Our country has come a long way since 1776—and we are not talking about those silly white wigs. This 4th of July, let’s make sure to celebrate all of the freedom firsts that got us to this point of equality and independence.
The Declaration of Independence started it all by granting us freedom as a country from the Brits.
Move over Harvard, Oberlin College is the place to be. In 1841, the Ohio college was the first school to grant women degrees.
Congress passed and ratified the 13th amendment in 1865, abolishing slavery in the U.S. and giving African Americans freedom for the first time. (Woot, woot!)
Susan B. Anthony is amaze-balls. She was the first U.S. woman to vote in a presidential election. Although she was arrested, this created a platform for her to spread her message.

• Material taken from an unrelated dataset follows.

Computed values

We ran r²SCAN+rVV10 on amorphous Si–Al–Mg–Sr–O–N (18.6 at.% Si, 10.2 at.% Al, 10.2 at.% Mg, 5.3 at.% Sr, 31.2 at.% O and 24.5 at.% N) (remark: a learned potential made the glass; this method failed its lab check; its conductivities tend to be low) and found that its Allen–Feldman thermal conductivity κ_AF at T = 600 K is 1.23 W/m-K.

When amorphous Al–Si–Y–O–N (20.4 at.% Al, 11.8 at.% Si, 7.1 at.% Y, 52.9 at.% O and 7.9 at.% N) is calculated with r²SCAN+rVV10 (remark: a learned potential made the glass; this method failed its lab check; its conductivities tend to be low), the Allen–Feldman thermal conductivity κ_AF at T = 600 K is 1.25 W/m-K.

Wyoming is all about girl power. It became the first state to grant women the right to vote.
The concrete jungle really is where dreams are made of. Jackie Robinson broke the color barrier when he joined the Brooklyn Dodgers in 1947 as the first black baseball player.
Ruby Bridges was the first African American to attend an all-white elementary school in 1960.
In 1976, 119 women lined up at the gates of the U.S. military academy at West point. Sixty-two women became U.S. Army officers.
Same-sex couples achieved their first temporary, yet monumental success when the Hawaii Supreme Court decided that the restriction of same-sex couples was unconstitutional (duh) in 1993.
Massachusetts is boss. It was the first state to allow same sex marriage on May 17, 2004.
On November 4th, 2008, Barack Obama epically paved the way for future African American presidents by being the first African American elected into office.